@andresaya/edge-tts
Version:
Edge TTS is a package that allows access to the online text-to-speech service used by Microsoft Edge without the need for Microsoft Edge, Windows, or an API key.
526 lines (395 loc) • 15.5 kB
Markdown
# Edge TTS
[](https://deepwiki.com/andresayac/edge-tts)
**Edge TTS** is a powerful Text-to-Speech (TTS) package that leverages Microsoft's Edge capabilities.
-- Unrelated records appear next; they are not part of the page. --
{"formula": "Mg2ZnCdCl8", "sg": "P-1", "xc": "PBE+D3(BJ)", "remark": "doubtful", "directionally averaged hole effective mass (harmonic mean) [m0]": 1.388}
{"formula": "HfO₈Sn₂Zr", "sg": "P-1, No. 2", "xc": "GGA-PBE", "directionally averaged hole effective mass (harmonic mean) [m0]": 1.847, "energy of mixing ΔE_mix (reference states: HfZr₃O₈ and HfSn₃O₈, both in space group C2/m) [meV per atom]": 21.43}
{"formula": "SnSSe", "sg": "Cm", "xc": "PBE+D3(BJ)", "directionally averaged hole effective mass (harmonic mean) [m0]": 0.424}
{"formula": "AlAsO4", "sg": "P3121", "xc": "r2SCAN meta-GGA", "remark": "doubtful", "directionally averaged hole effective mass (harmonic mean) [m0]": 3.843}
{"formula": "GeHfO₈SiZr", "sg": "I-4, No. 82", "xc": "GGA-PBE", "remark": "doubtful", "directionally averaged hole effective mass (harmonic mean) [m0]": 1.528}
{"formula": "AlGa₃La₄O₁₂", "sg": "R-3, No. 148", "xc": "GGA-PBEsol", "remark": "doubtful", "directionally averaged hole effective mass (harmonic mean) [m0]": 1.702}
{"formula": "HfMgO₆SrTi", "sg": "Pmmm, No. 47", "xc": "GGA-PBEsol", "remark": "doubtful", "directionally averaged hole effective mass (harmonic mean) [m0]": 1.358}
{"formula": "Ge₅Si₃Sn₂", "sg": "C2, No. 5", "xc": "GGA-PBEsol", "directionally averaged hole effective mass (harmonic mean) [m0]": 0.083}
{"formula": "GaInSe₂", "sg": "P3m1, No. 156", "case": "sheet, 2 monolayers", "xc": "DFT-LDA", "directionally averaged hole effective mass (harmonic mean) [m0]": 1.889}
{"formula": "KO3Br", "sg": "R3m", "xc": "r²SCAN+D3(BJ)-ATM", "directionally averaged hole effective mass (harmonic mean) [m0]": 1.389}
{"formula": "MnO₄Ta", "sg": "C2/m, No. 12", "xc": "GGA-PBE", "remark": "doubtful: the gap is so narrow that the bands may be inverted", "directionally averaged hole effective mass (harmonic mean) [m0]": 4.913}
{"formula": "In₄SSe₃", "sg": "Pmn2₁, No. 31", "case": "sheet, 2 monolayers", "xc": "PBE+D3(BJ)", "remark": "doubtful", "directionally averaged hole effective mass (harmonic mean) [m0]": 2.544}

DFT results

hexagonal Yb₂Co₁₂P₇ (P6̄) by DFT-r2SCAN => reflectance (450 nm) 49 %, reflectance (550 nm) 52 %, reflectance (633 nm) 52 %, reflectance (650 nm) 53 %
orthorhombic Ti₂Co₇ (Fmmm) by DFT-r2SCAN (remark: metallic, and in good metals electrons carry most of the heat) => bulk over shear modulus 2.29, longitudinal sound speed 6.01 km/s, transverse sound speed 3.16 km/s, mean sound speed 3.53 km/s, Debye temperature 460 K, minimum lattice thermal conductivity 1.3 W/(m K)
orthorhombic KCuF₅ (Immm) by DFT-r2SCAN => electron density of states mass 4.8 m_e, effective density of conduction states at 300 K 2.6e+20 per cm³, distance to the next conduction band of its spin 0.49 eV, hole mass 0.61 m_e, hole density of states mass 3.9 m_e, effective density of valence states at 300 K 1.9e+20 per cm³
tetragonal Y₂ZrSi₂ (P4/mbm) by DFT-r2SCAN => electrons per atom (filled shells, Y 4d) 2.1, band centre from the Fermi level (filled shells, Y 4d) -1.93 eV, electrons per atom (filled shells, Zr 4d) 3.0, band centre from the Fermi level (filled shells, Zr 4d) -1.28 eV, electrons per atom (filled shells, Si 3p) 3.1, band centre from the Fermi level (filled shells, Si 3p) -2.48 eV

This package allows you to synthesize speech from text and manage voice options easily through a command-line interface (CLI).
## Features
- **Text-to-Speech**: Convert text into natural-sounding speech using Microsoft Edge's TTS capabilities.
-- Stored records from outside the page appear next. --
DFT results

- Sc3Lu3P2As3Sb (space group Cm, monoclinic): PET-MAD-S 1.6 (machine-learned potential) (remark: without LO-TO splitting) highest phonon wavenumber at q = 0 (without LO–TO splitting) 299 cm-1
- Co2CaBaSi2 (space group P4mm, tetragonal): MACE-MPA-0 (machine-learned potential) (remark: doubtful: it relaxed to a cell whose proportions differ from the given one's by over 8%; without LO-TO splitting) highest phonon wavenumber at q = 0 (without LO–TO splitting) 295 cm-1
- Ru3In2B2 (space group Cmmm): HSE06 (remark: without LO-TO splitting) highest phonon wavenumber at q = 0 (without LO–TO splitting) 748 cm-1
- C4H10O (space group P1, triclinic): HSE06+D3(BJ) (remark: without LO-TO splitting) highest phonon wavenumber at q = 0 (without LO–TO splitting) 3558 cm-1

Computed values

## HfW2/diamond(001) interface
DFT-r2SCAN results
interface energy E_int: 3.84 J/m2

RbAg<sub>2</sub>Cl<sub>3</sub>, (010) thin film, ≈8-Å-thick layer with the outermost Ag substituted by Au, indices in the ordered crystal's lattice basis by HISS → electron affinity 3.43 eV
Nb3Te [Pm-3n], As substituting for Nb, 4.17% As by r²SCAN → lattice constant a 5.284 Å, mean distance from the doped site to its 14 nearest neighbours 3.152 Å, change in volume per atom 0.774 %
Cu<sub>2</sub>InAlTe<sub>4</sub> [I-4] by PET-OMat-S (machine-learned potential) → elastic constant C44 27.03 GPa, Poisson's ratio (Hill average) 0.309, longitudinal speed of sound in a polycrystal 3.639 km/s, transverse speed of sound in a polycrystal 1.914 km/s, elastic Debye temperature 206.1 K
V<sub>2</sub>CuAu<sub>3</sub> [Pm] by PET-OMat-S (machine-learned potential) → bulk modulus 118 GPa
(110) half-Heusler TiIrAs surface, slab thickness = 8.3 Å by r²SCAN → mean distance to the nearest neighbour 2.474 Å, distance between the film's outermost nuclei 6.494 Å, shortest distance between two atoms 2.401 Å
(11-20) Ge<sub>3</sub>Si<sub>2</sub>C surface [P3m1], slab thickness = 5.5 Å by r²SCAN → mean distance to the nearest neighbour 2.161 Å, distance between the film's outermost nuclei 4.774 Å, shortest distance between two atoms 1.597 Å
Cs3RbAg2P2 [Pm], neutral Rb-on-Ag antisite, 32-atom cell, from the pure elements by PBEsol+D3 (remark: doubtful: it includes the strain energy of another functional's geometry) → formation energy 0.74 eV
Y<sub>3</sub>Pt<sub>2</sub>Ni [P4/mmm], copper at the nickel position (Cu<sub>Ni</sub>), x_Cu = 25% by r2SCAN+rVV10 (remark: doubtful: the k-mesh, or the interpolation on it, may be too coarse) → density of states within about 0.4 eV of the Fermi level 0.587 states/eV per atom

- **TypeScript Support**: Full TypeScript support with comprehensive type definitions included.
- **Multiple Audio Formats**: Support for 36+ audio formats (MP3, WebM, OGG, WAV, PCM, and more).
- **Multiple Voices**: Access a variety of voices to suit your project's needs.
- **Voice Filtering**: Filter voices by language and gender for better selection.
- **Audio Information**: Get detailed information about generated audio (size, duration, format).
- **Audio Export Options**: Export synthesized audio in different formats (raw, base64, or directly to a file).
- **Streaming Support**: Stream audio data in real-time for better performance.
- **Word Boundaries Metadata**: Get word boundary information with precise timestamps.
- **Command-Line Interface**: Use a simple CLI for easy access to functionality.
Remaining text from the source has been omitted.